**TASK**
Every line of the material below needs to be written out exactly, please.

**EXERCISE DATA**

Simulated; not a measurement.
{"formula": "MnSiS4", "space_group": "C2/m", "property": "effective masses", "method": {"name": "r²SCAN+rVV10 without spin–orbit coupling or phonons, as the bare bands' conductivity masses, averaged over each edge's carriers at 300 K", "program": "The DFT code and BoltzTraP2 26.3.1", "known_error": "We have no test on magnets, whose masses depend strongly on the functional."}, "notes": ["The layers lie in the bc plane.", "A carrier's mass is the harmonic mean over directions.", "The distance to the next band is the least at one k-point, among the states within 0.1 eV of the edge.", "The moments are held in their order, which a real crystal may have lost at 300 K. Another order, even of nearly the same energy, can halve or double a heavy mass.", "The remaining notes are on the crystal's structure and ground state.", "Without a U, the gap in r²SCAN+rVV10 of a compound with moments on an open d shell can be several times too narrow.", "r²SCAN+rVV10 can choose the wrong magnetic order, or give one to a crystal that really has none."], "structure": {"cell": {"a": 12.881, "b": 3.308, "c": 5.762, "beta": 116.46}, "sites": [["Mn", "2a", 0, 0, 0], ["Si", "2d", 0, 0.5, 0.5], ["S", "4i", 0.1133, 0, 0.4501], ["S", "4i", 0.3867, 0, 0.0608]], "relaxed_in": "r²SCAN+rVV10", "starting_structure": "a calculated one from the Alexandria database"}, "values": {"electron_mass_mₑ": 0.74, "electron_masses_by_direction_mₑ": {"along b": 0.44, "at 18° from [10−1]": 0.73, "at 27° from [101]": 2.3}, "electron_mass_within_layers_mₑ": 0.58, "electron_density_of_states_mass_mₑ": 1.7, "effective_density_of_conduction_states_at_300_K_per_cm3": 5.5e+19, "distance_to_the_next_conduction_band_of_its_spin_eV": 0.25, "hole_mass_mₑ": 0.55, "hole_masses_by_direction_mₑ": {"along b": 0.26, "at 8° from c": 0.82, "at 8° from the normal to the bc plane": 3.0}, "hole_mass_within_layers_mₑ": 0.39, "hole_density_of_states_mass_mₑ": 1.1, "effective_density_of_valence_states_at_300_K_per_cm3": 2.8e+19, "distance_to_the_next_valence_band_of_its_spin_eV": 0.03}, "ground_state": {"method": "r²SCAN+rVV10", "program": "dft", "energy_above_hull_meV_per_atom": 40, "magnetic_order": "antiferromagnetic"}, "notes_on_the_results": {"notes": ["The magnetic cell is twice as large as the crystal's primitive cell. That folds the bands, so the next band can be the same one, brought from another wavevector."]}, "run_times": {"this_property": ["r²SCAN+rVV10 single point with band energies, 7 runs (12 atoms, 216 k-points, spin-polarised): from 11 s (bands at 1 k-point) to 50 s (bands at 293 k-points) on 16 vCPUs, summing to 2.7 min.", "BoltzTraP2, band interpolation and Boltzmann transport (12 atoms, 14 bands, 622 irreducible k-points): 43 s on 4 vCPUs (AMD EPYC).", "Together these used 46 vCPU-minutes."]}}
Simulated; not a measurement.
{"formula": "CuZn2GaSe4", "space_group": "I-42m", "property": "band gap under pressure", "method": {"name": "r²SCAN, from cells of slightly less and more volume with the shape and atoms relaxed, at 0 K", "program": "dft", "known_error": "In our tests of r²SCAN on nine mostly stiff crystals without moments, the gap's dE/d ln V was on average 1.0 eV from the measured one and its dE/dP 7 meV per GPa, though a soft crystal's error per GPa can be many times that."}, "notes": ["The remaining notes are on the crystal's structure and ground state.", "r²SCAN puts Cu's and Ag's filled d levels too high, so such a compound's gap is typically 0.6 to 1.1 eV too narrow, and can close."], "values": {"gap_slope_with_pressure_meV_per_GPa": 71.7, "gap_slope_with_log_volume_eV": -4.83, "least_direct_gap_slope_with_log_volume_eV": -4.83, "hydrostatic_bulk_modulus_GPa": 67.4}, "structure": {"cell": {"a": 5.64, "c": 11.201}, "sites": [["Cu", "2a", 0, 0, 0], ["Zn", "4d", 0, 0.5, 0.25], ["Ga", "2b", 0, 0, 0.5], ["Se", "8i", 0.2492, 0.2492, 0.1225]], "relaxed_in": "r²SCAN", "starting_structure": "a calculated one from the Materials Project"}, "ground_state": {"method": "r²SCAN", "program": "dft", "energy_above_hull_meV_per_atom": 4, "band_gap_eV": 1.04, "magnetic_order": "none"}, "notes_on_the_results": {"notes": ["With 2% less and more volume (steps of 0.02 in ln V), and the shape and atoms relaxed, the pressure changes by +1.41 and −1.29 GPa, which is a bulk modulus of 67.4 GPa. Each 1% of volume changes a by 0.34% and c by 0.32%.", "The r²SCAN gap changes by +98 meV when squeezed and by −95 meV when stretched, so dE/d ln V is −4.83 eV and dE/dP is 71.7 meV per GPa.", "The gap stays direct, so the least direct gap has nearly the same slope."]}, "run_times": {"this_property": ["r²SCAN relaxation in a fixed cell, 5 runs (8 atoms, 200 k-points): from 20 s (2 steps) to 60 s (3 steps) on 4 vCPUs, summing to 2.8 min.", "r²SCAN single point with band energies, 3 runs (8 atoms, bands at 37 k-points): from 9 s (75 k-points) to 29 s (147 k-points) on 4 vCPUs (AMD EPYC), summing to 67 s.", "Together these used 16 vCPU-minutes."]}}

**OUTPUT FOR THIS TASK**
Simulated; not a measurement.
{"formula": "MnSiS4", "space_group": "C2/m", "property": "effective masses", "method": {"name": "r²SCAN+rVV10 without spin–orbit coupling or phonons, as the bare bands' conductivity masses, averaged over each edge's carriers at 300 K", "program": "The DFT code and BoltzTraP2 26.3.1", "known_error": "We have no test on magnets, whose masses depend strongly on the functional."}, "notes": ["The layers lie in the bc plane.", "A carrier's mass is the harmonic mean over directions.", "The distance to the next band is the least at one k-point, among the states within 0.1 eV of the edge.", "The moments are held in their order, which a real crystal may have lost at 300 K. Another order, even of nearly the same energy, can halve or double a heavy mass.", "The remaining notes are on the crystal's structure and ground state.", "Without a U, the gap in r²SCAN+rVV10 of a compound with moments on an open d shell can be several times too narrow.", "r²SCAN+rVV10 can choose the wrong magnetic order, or give one to a crystal that really has none."], "structure": {"cell": {"a": 12.881, "b": 3.308, "c": 5.762, "beta": 116.46}, "sites": [["Mn", "2a", 0, 0, 0], ["Si", "2d", 0, 0.5, 0.5], ["S", "4i", 0.1133, 0, 0.4501], ["S", "4i", 0.3867, 0, 0.0608]], "relaxed_in": "r²SCAN+rVV10", "starting_structure": "a calculated one from the Alexandria database"}, "values": {"electron_mass_mₑ": 0.74, "electron_masses_by_direction_mₑ": {"along b": 0.44, "at 18° from [10−1]": 0.73, "at 27° from [101]": 2.3}, "electron_mass_within_layers_mₑ": 0.58, "electron_density_of_states_mass_mₑ": 1.7, "effective_density_of_conduction_states_at_300_K_per_cm3": 5.5e+19, "distance_to_the_next_conduction_band_of_its_spin_eV": 0.25, "hole_mass_mₑ": 0.55, "hole_masses_by_direction_mₑ": {"along b": 0.26, "at 8° from c": 0.82, "at 8° from the normal to the bc plane": 3.0}, "hole_mass_within_layers_mₑ": 0.39, "hole_density_of_states_mass_mₑ": 1.1, "effective_density_of_valence_states_at_300_K_per_cm3": 2.8e+19, "distance_to_the_next_valence_band_of_its_spin_eV": 0.03}, "ground_state": {"method": "r²SCAN+rVV10", "program": "dft", "energy_above_hull_meV_per_atom": 40, "magnetic_order": "antiferromagnetic"}, "notes_on_the_results": {"notes": ["The magnetic cell is twice as large as the crystal's primitive cell. That folds the bands, so the next band can be the same one, brought from another wavevector."]}, "run_times": {"this_property": ["r²SCAN+rVV10 single point with band energies, 7 runs (12 atoms, 216 k-points, spin-polarised): from 11 s (bands at 1 k-point) to 50 s (bands at 293 k-points) on 16 vCPUs, summing to 2.7 min.", "BoltzTraP2, band interpolation and Boltzmann transport (12 atoms, 14 bands, 622 irreducible k-points): 43 s on 4 vCPUs (AMD EPYC).", "Together these used 46 vCPU-minutes."]}}
Simulated; not a measurement.
{"formula": "CuZn2GaSe4", "space_group": "I-42m", "property": "band gap under pressure", "method": {"name": "r²SCAN, from cells of slightly less and more volume with the shape and atoms relaxed, at 0 K", "program": "dft", "known_error": "In our tests of r²SCAN on nine mostly stiff crystals without moments, the gap's dE/d ln V was on average 1.0 eV from the measured one and its dE/dP 7 meV per GPa, though a soft crystal's error per GPa can be many times that."}, "notes": ["The remaining notes are on the crystal's structure and ground state.", "r²SCAN puts Cu's and Ag's filled d levels too high, so such a compound's gap is typically 0.6 to 1.1 eV too narrow, and can close."], "values": {"gap_slope_with_pressure_meV_per_GPa": 71.7, "gap_slope_with_log_volume_eV": -4.83, "least_direct_gap_slope_with_log_volume_eV": -4.83, "hydrostatic_bulk_modulus_GPa": 67.4}, "structure": {"cell": {"a": 5.64, "c": 11.201}, "sites": [["Cu", "2a", 0, 0, 0], ["Zn", "4d", 0, 0.5, 0.25], ["Ga", "2b", 0, 0, 0.5], ["Se", "8i", 0.2492, 0.2492, 0.1225]], "relaxed_in": "r²SCAN", "starting_structure": "a calculated one from the Materials Project"}, "ground_state": {"method": "r²SCAN", "program": "dft", "energy_above_hull_meV_per_atom": 4, "band_gap_eV": 1.04, "magnetic_order": "none"}, "notes_on_the_results": {"notes": ["With 2% less and more volume (steps of 0.02 in ln V), and the shape and atoms relaxed, the pressure changes by +1.41 and −1.29 GPa, which is a bulk modulus of 67.4 GPa. Each 1% of volume changes a by 0.34% and c by 0.32%.", "The r²SCAN gap changes by +98 meV when squeezed and by −95 meV when stretched, so dE/d ln V is −4.83 eV and dE/dP is 71.7 meV per GPa.", "The gap stays direct, so the least direct gap has nearly the same slope."]}, "run_times": {"this_property": ["r²SCAN relaxation in a fixed cell, 5 runs (8 atoms, 200 k-points): from 20 s (2 steps) to 60 s (3 steps) on 4 vCPUs, summing to 2.8 min.", "r²SCAN single point with band energies, 3 runs (8 atoms, bands at 37 k-points): from 9 s (75 k-points) to 29 s (147 k-points) on 4 vCPUs (AMD EPYC), summing to 67 s.", "Together these used 16 vCPU-minutes."]}}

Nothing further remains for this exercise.